A final question is the fate of the current 911 building if the staff moves to another location. “It would become the full responsibility of Washington County, the city’s not involved,” he said. “We need to slow down.”
School safety was a big issue during the last term, with an emphasis on increasing the number of school resource officers.
When a woman entered Gray Elementary School last month carrying a concealed firearm, Matherly said the SRO serving Gray Elementary, Boones Creek Elementary and Boones Creek Middle was not on campus.
That changed Dec. 29 when the full-time SRO for Gray Elementary reported for duty, which was the result of a decision made prior to the incident.
“That was the only part of the county with one SRO serving three schools,” Matherly said. “It was the new SRO who made the arrest.”
Two additional SROs will be coming on during the first few months of 2015 as part of a multi-year effort that will conclude with a full-time officer stationed at all of the elementary and middle schools in the county. Both high schools have full-time SROs.
Matherly said placement of the other new officers will be made in a joint meeting with the sheriff, the director of schools and the SRO supervisor.
The first full-time elementary SRO was stationed in Fall Branch. “We’ve had great results, they love him, and it’s been a win-win,” Matherly said, adding he thinks parents’ being able to see the progress in the program has relieved some of the safety concerns.
Progress on the facilities plan is more complicated. “We have to reach an agreed upon number,” he said. “Borrowing will present limitations on the plan, but we have to be careful not to get overextended, and we have to plan for emergencies.”
While Matherly said he thinks members of the commission and the school board realize the challenges, it’s going to be a long six months trying to reach a consensus.
“We may have to look at our plan and determine what is an absolute necessity right now, and it may take us longer than five years to get the plan done,” he said.
According to Matherly, a new K-8 school was originally included in the project that built Grandview and Ridgeview elementary schools. “We’re definitely seeing the need for that school catching up to us, but we couldn’t afford it.”
Matherly said the third school was cut from the budget before a location was determined. “It would have been tough to build it then, and it will be tough to build it now, but we’re going to have to come up with a plan we can fund, and we’re doing the very best job we can.”
As far as priorities of the chairman, finding legal guidance for the Reapportionment Committee is the top goal. A second is ensuring the commission rules are updated to include all of the changes that have been made in the first few months.
“Then we need to look at meeting automation,” he said. “We’re still having issues with microphones, and considering some kind of on-screen voting.”
Rather than a verbal vote in a roll call format, commissioners were hoping to move to a system that would allow members to cast their votes in unison from their seats, with the votes immediately displayed on screen for the audience.
“There are also things in my district that could pop up tomorrow,” he noted. Matherly recently began his fourth term serving residents of the 1st District.
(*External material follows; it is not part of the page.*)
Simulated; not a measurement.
{"molecule": "AlMeCl", "what": "The cross section and rate for the ionisation of chloro(methyl)aluminium by electrons, with its polarisability, in the gas", "formula": "CH3AlCl", "ligands": {"Me": "methyl"}, "about": "Each species is calculated as one molecule in vacuum, in its lowest form found. Molecules are chosen to fill series, and some have never been made.", "series": ["The ions of MMeCl, in the gas", "The ions of AlClX, in the gas", "The ions of AlMeX, in the gas", "The ions of AlMeₙCl, in the gas", "The ions of AlMe₂₋ₙClₙ, in the gas", "The ions of AlMeClₙ, in the gas"], "method": {"structure": "The lowest form found of the neutral, a doublet, from starts that the learned potential OrbMol-v2 proposed. It was relaxed in ωB97X-D3(BJ), in PySCF.", "cross_section": "The binary-encounter-Bethe (BEB) model of Kim and Rudd (Phys. Rev. A 50, 3954), a formula with no fitted constant, on the binding and kinetic energies of Hartree–Fock orbitals from PySCF 2.15.1. Those are in def2-TZVP. The highest level is moved to ωB97M-V's vertical ionisation energy, and the others keep Hartree–Fock's, which are often too deep. The rates depend strongly on those levels, so they're rougher than the peak. It's the total over all the ions that a collision gives, but leaves out excitation followed by autoionisation. Atoms beyond Ne have that basis uncontracted, and SBKJC core potentials, after Huo and Kim (Chem. Phys. Lett. 319, 576). Ionisation from those cores is left out.", "dipole_and_polarisability": "ωB97M-V without its VV10 term, in PySCF, with all electrons in x2c-TZVPPall and diffuse functions. The polarisability is the electronic part alone, from the dipole in small static fields."}, "checks_against_measurements": ["On 21 measured peak cross sections of main-group molecules (organics, etchants and a few radicals), BEB is off by a mean of 1.41 Å² (15.7%), which passes the limit of 20% that was set beforehand, as do its trends. It had no case like this one, so this counts as unchecked.", "The rates, and the cross sections away from the peak, aren't checked.", "On 16 measured polarisabilities (of hydrides, halides, three metallocenes and OsO4), ωB97M-V is off by a mean of 0.31 Å³ (3.6%), which passes the limit of 6% that was set beforehand, as do its trends. It had no case like this one, so this counts as unchecked."], "vertical_ionisation_energy_eV": {"ωB97M-V": 7.71, "PBE0-D3(BJ)": 7.9, "r²SCAN-D4": 7.92, "B2GP-PLYP-D3(BJ)": 7.81, "CCSD(T)": 7.82}, "Hartree–Fock_orbitals_[binding_eV,kinetic_eV,electrons]": [[8.4, 14.8, 1, "moved to the ionisation energy"], [11.5, 23.5, 1], [12.4, 22.2, 4], [12.8, 22.8, 1], [14.5, 20.7, 1], [15.1, 24.0, 4], [15.4, 20.4, 1], [25.3, 32.1, 2], [29.0, 14.2, 2], [304.9, 435.9, 2]], "BEB_cross_section_Å²": {"8 eV": 0.0548, "10 eV": 0.439, "12 eV": 0.796, "15 eV": 1.93, "20 eV": 4.36, "30 eV": 7.28, "50 eV": 9.3, "70 eV": 9.46, "100 eV": 8.89, "200 eV": 6.69, "500 eV": 3.77, "1000 eV": 2.24}, "its_peak": {"eV": 63, "Å²": 9.5}, "BEB_rate_coefficient_for_Maxwellian_electrons_m³_per_s": {"kT = 2 eV": {"value": 5.2e-16, "with_the_methods'_highest_and_lowest_ionisation_energies": [4.6e-16, 5.2e-16]}, "kT = 3 eV": {"value": 3.1e-15, "with_the_methods'_highest_and_lowest_ionisation_energies": [2.9e-15, 3.1e-15]}, "kT = 5 eV": {"value": 1.7e-14, "with_the_methods'_highest_and_lowest_ionisation_energies": [1.6e-14, 1.7e-14]}, "kT = 10 eV": {"value": 7.6e-14, "with_the_methods'_highest_and_lowest_ionisation_energies": [7.5e-14, 7.6e-14]}}, "in_ωB97M-V": {"dipole_moment_D": 2.06, "mean_polarisability_Å³": 9.68}, "atoms_in_ωB97X-D3(BJ)_Å": "Al 0.000 0.000 0.000; C -0.791 0.392 -1.752; H -1.879 0.288 -1.679; H -0.434 -0.349 -2.474; H -0.555 1.391 -2.124; Cl -0.428 -1.923 0.781", "run_times": ["ωB97X-D3(BJ) relaxations of a neutral species, with its vibrations, and its single points in four functionals and with spin–orbit coupling, and its ions at that structure, its Hartree–Fock orbitals and its dipole in small fields, in PySCF (6 atoms): 177 s on 4 vCPUs (AMD EPYC)."]}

Another project soon to be under way will involve renovations to the Zoning Office conference room that will allow it to serve as a second county commission meeting room.
“We will be losing the second meeting room, the mayor’s conference room, when we turn that building over for the archive,” Matherly said.
While the primary meeting room will be on the second floor of the courthouse, a second one is needed. Following mostly cosmetic changes, the room will also be available for training sessions and department meetings.